> [TASK INSTRUCTIONS]: Using the records below, please work out how many lines contain "potential"; answer with the number alone.

[Stored data entries]
{"compound": "V4Ni3", "space_group": "P6/mmm", "method": "MACE-MPA-0 (machine-learned potential)", "atomic volume [Å3/atom]": 12.2}
{"compound": "KO₃Br", "space_group": "R3m", "measured": "volume = 16.95 Å³/atom (diffraction)", "method": "r2SCAN meta-GGA", "atomic volume [Å3/atom]": 16.8}
{"compound": "Nb₂MoAl₂", "space_group": "P-1", "method": "DFT (PBEsol)", "atomic volume [Å3/atom]": 16.1}
{"compound": "Cu₃AgHg₂Si₂S₈", "space_group": "P1", "method": "r2SCAN meta-GGA", "atomic volume [Å3/atom]": 20.0}
{"compound": "CaMg₄Ge₃", "space_group": "P4/mmm", "method": "DFT (PBEsol)", "atomic volume [Å3/atom]": 21.7}
{"compound": "WCo₅", "space_group": "P-62m", "method": "r2SCAN meta-GGA", "remark": "doubtful", "atomic volume [Å3/atom]": 11.3}
{"compound": "Ca4Rh4SnSi2GeN4", "space_group": "Pm", "method": "r2SCAN meta-GGA", "atomic volume [Å3/atom]": 16.6}
{"compound": "chromium diarsenide (CrAs₂)", "space_group": "Cmc2₁", "method": "r2SCAN meta-GGA", "atomic volume [Å3/atom]": 15.3}
{"compound": "Mg₂Ag₃In", "space_group": "P-3m1", "method": "PET-OMAD-S (machine-learned potential)", "atomic volume [Å3/atom]": 18.1}
{"compound": "Rb₅CuSb₂", "space_group": "R-3m", "method": "HSE06 hybrid DFT", "atomic volume [Å3/atom]": 40.7}
{"compound": "shandite-type Rh₃In₂S₂", "method": "r2SCAN meta-GGA", "atomic volume [Å3/atom]": 17.8}
{"compound": "LiMnPt₂Sn₂", "space_group": "P-4m2", "method": "r2SCAN+rVV10", "atomic volume [Å3/atom]": 19.6}
{"compound": "scandium monogermanide (ScGe)", "space_group": "Pnma", "method": "DFT (PBEsol)", "atomic volume [Å3/atom]": 18.6}
{"compound": "YSc2Cu", "space_group": "Cmcm", "method": "DFT (PBEsol)", "atomic volume [Å3/atom]": 22.2}
{"compound": "aluminium(II) oxide (AlO)", "space_group": "I4/mmm", "method": "r2SCAN meta-GGA", "atomic volume [Å3/atom]": 12.7}
{"compound": "URuGa", "space_group": "P-62m", "method": "r2SCAN meta-GGA", "remark": "doubtful", "atomic volume [Å3/atom]": 18.3}
{"compound": "Ti5V3N2", "space_group": "I4/mmm", "method": "HSE06 hybrid DFT", "atomic volume [Å3/atom]": 13.3}
{"compound": "Hf₂WAl₃", "space_group": "R-3m", "method": "DFT (PBEsol)", "atomic volume [Å3/atom]": 17.2}
{"compound": "Po₂As₂Se", "space_group": "C2/m", "method": "r2SCAN+D3(BJ)", "atomic volume [Å3/atom]": 27.7}
{"compound": "La₅NS₄", "space_group": "R-3m", "method": "DFT (PBEsol)", "atomic volume [Å3/atom]": 23.0}
{"compound": "TaWS₄", "space_group": "Pmma", "method": "rVV10", "atomic volume [Å3/atom]": 19.3}
{"compound": "Zn₂In₃", "space_group": "P4/mbm", "method": "r2SCAN+SOC", "atomic volume [Å3/atom]": 21.8}
{"compound": "Zn4Cu3Ag", "space_group": "R-3m", "method": "r2SCAN meta-GGA", "atomic volume [Å3/atom]": 13.3}
{"compound": "Bi2GeO5", "space_group": "Cmc21", "measured": "volume = 14.46 Å³/atom (diffraction)", "method": "MACE-MPA-0+D3(BJ) (machine-learned potential)", "atomic volume [Å3/atom]": 14.7}
{"compound": "RuNi₃Si₂", "space_group": "Pmc2₁", "method": "PET-OMat-S (machine-learned potential)", "atomic volume [Å3/atom]": 11.7}
{"compound": "FeBi₂F₈", "space_group": "C2/m", "method": "r2SCAN+rVV10", "atomic volume [Å3/atom]": 14.3}
{"compound": "MgCd₃Hf₄Bi₄", "space_group": "Amm2", "method": "DFT (PBEsol)", "atomic volume [Å3/atom]": 23.9}
{"compound": "Ca₂Ir₂InSn₃", "space_group": "Cm", "method": "DFT (PBEsol)", "atomic volume [Å3/atom]": 21.8}
{"compound": "Sc₃BiS₆", "space_group": "P2₁/m", "method": "r2SCAN meta-GGA", "atomic volume [Å3/atom]": 21.0}
{"compound": "LiCdInSe₃", "space_group": "P1", "method": "TPSSh", "atomic volume [Å3/atom]": 27.4}
{"compound": "PdCu2Sn4", "space_group": "R-3m", "method": "MACE-MPA-0 (machine-learned potential)", "atomic volume [Å3/atom]": 21.2}
{"compound": "Zn₄SbPN₆", "space_group": "Cm", "method": "PET-OMAD-S (machine-learned potential)", "atomic volume [Å3/atom]": 11.6}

> [EXERCISE RESULT]: 6